GitLab is a Git hosting platform with an integrated DevOps stack — repository, CI/CD, issue tracking, container registry and security scans in one tool, optionally self-hosted.

GitLab — explained in more detail

GitLab launched in 2011 as an open-source alternative to GitHub and has positioned itself as a “complete DevOps platform” ever since.
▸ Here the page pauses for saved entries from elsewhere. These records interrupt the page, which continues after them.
DFT results

1. In3NPAs (P3m1), (0001) plane strained biaxially by +4.5%, remaining dimensions unchanged: DFT-PBE (remark: doubtful) strain-induced change in total energy 36.95 meV atom⁻¹
2. η2-AlCu, -1.2% equibiaxial strain in (001): EAM (force field) strain-induced change in total energy 3.675 meV atom⁻¹, average in-plane normal stress (+ tensile, − compressive) -3.162 GPa
3. carborundum (Cm), under uniaxial strain of -0.8% in the [010] direction: MACE-MPA-0 (machine-learned potential) strain-induced change in total energy 0.461 meV atom⁻¹, tension-positive uniaxial stress -1.705 GPa
4. InNbS3, two-dimensional structure, +1.5% equibiaxial in-plane strain: DFT (LDA) strain-induced change in total energy 3.221 meV atom⁻¹, mean normal membrane stress (tension positive) 1.602 N/m
5. wurtzite cadmium(II) telluride, (0001) plane strained biaxially by +3%, remaining dimensions unchanged: PET-OMat-S (machine-learned potential) strain-induced change in total energy 15.22 meV atom⁻¹, average in-plane normal stress (+ tensile, − compressive) 2.129 GPa
6. Na4AgF3Br2 (Immm), under uniaxial strain of -1% in the [010] direction: PET-MAD-S 1.6+D3(BJ) (machine-learned potential) strain-induced change in total energy 0.342 meV atom⁻¹, tension-positive uniaxial stress -0.627 GPa
7. diniobium pentoxide (Pmmn), under uniaxial strain of -1% in the [001] direction: CHGNet 0.3.0 (machine-learned potential) strain-induced change in total energy 0.683 meV atom⁻¹, tension-positive uniaxial stress -1.913 GPa
8. silicon(IV) oxide (I4_1/amd), +3% equibiaxial strain in (100): revPBE strain-induced change in total energy 20.49 meV atom⁻¹, average in-plane normal stress (+ tensile, − compressive) 11.61 GPa
9. rhombohedral barium metatitanate, under uniaxial strain of -1.6% in the [0001] direction: DFT-PBEsol strain-induced change in total energy 2.736 meV atom⁻¹, tension-positive uniaxial stress -4.077 GPa
10. MnFe2Ni3 (Pmma), under uniaxial strain of -1.5% in the [001] direction: MEAM (force field) strain-induced change in total energy 1.541 meV atom⁻¹, tension-positive uniaxial stress -2.820 GPa
11. w-indium mononitride, (0001) plane strained biaxially by +1.5%, remaining dimensions unchanged: PBE+D3(BJ) strain-induced change in total energy 6.140 meV atom⁻¹, average in-plane normal stress (+ tensile, − compressive) 3.957 GPa
12. CoNi2Si6 (I4/mmm), under uniaxial strain of -1% in the [100] direction: GFN1-xTB (tight binding) strain-induced change in total energy 0.542 meV atom⁻¹, tension-positive uniaxial stress -0.944 GPa
13. spinel Lu2MnS4, under uniaxial strain of +1% in the [110] direction: PET-OMat-S+D3(BJ) (machine-learned potential) strain-induced change in total energy 0.481 meV atom⁻¹, tension-positive uniaxial stress 0.684 GPa
14. Sn2GeTe3 (P-3m1), +1% equibiaxial strain in (11-20): DFT-PBEsol (remark: doubtful) strain-induced change in total energy 1.509 meV atom⁻¹
15. half-Heusler yttrium platinum bismuth, under uniaxial strain of +2% in the [111] direction, other dimensions fixed: optB88-vdW strain-induced change in total energy 4.551 meV atom⁻¹, tension-positive uniaxial stress 2.761 GPa
16. Co3Pd (R-3m), -3% biaxial strain in the (0001) plane: DFT-PBEsol (remark: doubtful) strain-induced change in total energy 35.20 meV atom⁻¹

Calculated properties

TiPtSSe<sub>3</sub> [P3m1], on the lattice of SnPtSSe3
functional: r²SCAN+D3(BJ)
remark: doubtful: the gap is so narrow that the bands may be crossed or inverted
calculated lowest direct band-gap energy E<sub>dir</sub>: 0.086 eV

YZr2Co2 [#139] | r2SCAN meta-GGA | wavelength (dip in reflectance) 650 nm | reflectance (dip in reflectance) 51 %
TiCoNi2 [P4/mmm] | r2SCAN meta-GGA | wavelength (dip in reflectance) 480 nm | reflectance (dip in reflectance) 63 %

Unlike GitHub, GitLab ships almost everything that happens in the software lifecycle from a single source — from the planning board to the production deployment pipeline.

What sets GitLab apart

Three properties distinguish GitLab from GitHub:

  • Self-hosting: the Community Edition runs on your own hardware or cluster — decisive for companies with strict compliance requirements.
  • Integrated CI/CD: pipelines are configured via .gitlab-ci.yml, with no need for a separate marketplace search for actions.
  • Built-in DevOps: issue tracking, wiki, container registry, package registry, security scans and performance monitoring are all included.

Editions

GitLab is available as the free Community Edition (CE), as a self-hosted Enterprise Edition with extended features, and as SaaS at gitlab.com — with Free, Premium and Ultimate tiers.

Typical audience

Companies that want a unified DevOps stack without tool sprawl, and teams that cannot host their code in a US cloud for regulatory reasons.